Others leaders, including some from industrialized countries, expressed disappointment that the document did not demand reproductive rights. “Women must be empowered to be able to make their own decisions on whether and when to have children,” said the Secretary of State of the United States.
In addition to the consensual outcome declaration, hundreds of voluntary commitments were registered at the Conference, from Governments, business and industry, financial and intergovernmental institutions, the United Nations system, civil society and others. The Rio+20 Secretariat, together with the United Nations Global Compact and the Secretary-General’s Sustainable Energy for All initiative, are creating a registry of those commitments.
So far, the Conference Spokesperson announced today, commitments exceeded totalled over $500 billion, including major funding for transport and sustainable energy. Planting 100 million trees, empowering 5,000 women entrepreneurs in green economy businesses in Africa, and recycling 800,000 tons of PVC per year are among the actions pledged.
In addition, initiatives for sustainable energy, oceans, forests, arable land and many other areas were announced in myriad side events during the Conference. This morning, the Government of Brazil and the United Nations Development Programme (UNDP) announced the creation of the Rio+Centre to facilitate research, knowledge-sharing and international debate on sustainable development, at a ceremony attended by Brazil’s Minister for the Environment and the UNDP Administrator.

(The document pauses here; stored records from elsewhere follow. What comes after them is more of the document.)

# Neural-network predictions for real and hypothetical materials (not calculations)

Na2GaAl [F-43m] | ML-r2SCAN meta-GGA | bulk modulus 37 GPa
Bi (0001)–AlF3 (01−12) (rhombohedral trifluoride structure) interface | ML-r²SCAN+rVV10 with HSE06 band edges | electron barrier 1.7 eV
(Ba,In)O_x-inserted amorphous SiO2/HfO2 (inserted cations: 50% Ba, 50% In) | ML-r2SCAN meta-GGA (remark: a learned potential made the glass; this method failed a lab check; the HfO2 is largely crystalline) | threshold shift -0.91 V
Tl3AsO4 [Imm2], (101) surface | ML-r²SCAN+rVV10 | surface energy 0.3 J/m2
SrEuLuO4 [#107] | ML-r2SCAN meta-GGA | hole mass 2.7 m_e
VRh/ZnTe (001) Schottky contact | ML-r2SCAN meta-GGA | interface energy 0.9 J/m²
La4Y3Au [#25] | ML-r2SCAN meta-GGA | plasma frequency 2.2 eV
Zr4Zn2N [#227] | ML-HSE06 hybrid DFT | predicted band gap 0.0 eV
Ge [#141], Mn at infinite dilution | ML-r2SCAN meta-GGA | heat of solution from its element 0.5 eV
melt-quenched amorphous W/In-doped ZnO (16 cation % W and 2 cation % In) | ML-r²SCAN+rVV10 (remark: a learned potential made the glass) | density 6.1 g/cm³
GaHfTe(001) surface [#129] | an ML model of the study of adsorption in HSE06+D4 (starting from r²SCAN's structures) | adsorption energy of Cl by HSE06+D4 -0.3 eV
CuAl/diamond (100) Schottky contact | ML-r²SCAN with HSE06 band edges (remark: this method failed a lab check) | electron barrier 4.6 eV
ordered AuYSe1.5S0.5 [#5] | ML-r2SCAN meta-GGA | mean electron effective mass 0.5 m_e
Cu3OCl [#67] | ML-r2SCAN meta-GGA | shear modulus 8 GPa
CoNiRhPt [I-4m2] | ML-r2SCAN meta-GGA | bulk modulus 229 GPa
melt-quenched amorphous Nb/Hf-doped SrO (10 cation % Nb and 8 cation % Hf) | ML-r²SCAN+rVV10 (remark: a learned potential made the glass) | formation energy -3.1 eV/atom
melt-quenched amorphous germanium-tellurium-sulfur (39 at.% Ge, 13 at.% Te and 48 at.% S) | ML-r²SCAN+D3 (remark: a learned potential made the glass) | formation energy -0.2 eV/atom
Sr2MgCu3Sb4 [#115] | ML-r2SCAN meta-GGA | bulk modulus 60 GPa
Mg4SiN4 [#63] | ML-r²SCAN, averaged at 300 K, over all directions | mean hole mass 1.8 mₑ
ordered KLiSe0.5S0.5 [#99] | ML-r²SCAN and r²SCAN+rVV10 | electronic permittivity 3.6
AlAs (110)/cubic HfO2 (110) junction, lattice match 2 | ML-r²SCAN+rVV10 with HSE06 band edges | valence offset (film less substrate) 3.4 eV
Hf3Zr3TaN8 [#166] | ML-r2SCAN meta-GGA | formation energy -1.8 eV/atom
Nb3Al2C (100)/PbBr2 (100) junction | ML-r²SCAN+rVV10 (remark: this method failed a lab check) | work of separation 1.3 J/m²
CuPd (110)–BaO-terminated BaTiO3 (001) (cubic perovskite structure) interface | ML-r²SCAN+rVV10 with HSE06 band edges | electron barrier 2.0 eV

In his closing statement, Mr. Ban welcomed the breadth of the initiatives pledged at the Conference. “These huge numbers give a sense of the scale and growth of investment going into sustainable development. Our job now is to create a critical mass — an irresistible momentum,” he said.
Before the Conference concluded its work, the Rapporteurs provided summaries of its four round tables on the theme “Looking at the way forward in implementing the expected outcomes of the Conference”. Reporting on those discussion were, respectively, Kazakhstan’s Minister for Environment Protection, Poland’s Minister for the Environment, Malawi’s Minister for Environment and Uganda’s Minister of State for Environment.
In other business, the Conference also adopted the report of its Credentials Committee (document A/CONF.216/6). It went on to adopt the draft report of the Conference (document A/CONF.216.3) and authorized the Rapporteur General to complete the text for later distribution.
The Conference also adopted a resolution containing an “expression of thanks to the people and Government of Brazil” (document A/CONF.216/L.2).
Following the adoption of the outcome document, the Conference heard statements by representatives of Algeria on behalf of the “Group of 77” developing countries and China, Bolivia, Denmark on behalf of the European Union, Ecuador, Venezuela, Iceland )also on behalf of Norway), Peru, Canada, United States, Kenya, Switzerland, Congo, Chile and Nicaragua. A representative of the Observer delegation of the Holy See also commented on the outcome document.
Speaking in the general debate today were the Heads of State of Swaziland, Mozambique, Equatorial Guinea, Senegal and Serbia.
The Prime Ministers of Denmark and Sweden also addressed the Conference today, as did the Deputy Prime Ministers of Croatia, Thailand and Azerbaijan.
Other speakers included ministers and senior Government officials from Slovakia, Canada, Czech Republic, Iraq, Saint Lucia, Iceland, Malaysia, Libya, Romania, Malta, Belize, Philippines, Uzbekistan, Germany, Bangladesh, Poland, Singapore, Malawi, Italy, Rwanda, Afghanistan, Guatemala, Togo, Panama, Venezuela, Argentina, United Arab Emirates, Oman, Uganda, Sierra Leone, Cambodia, Bahrain, Dominica, South Sudan, Nicaragua, Timor-Leste, Liechtenstein, Palau, Papua New Guinea, Nauru, Tonga and Somalia.
The Special Envoy of Pope Benedict XVI also delivered a statement for the Holy See.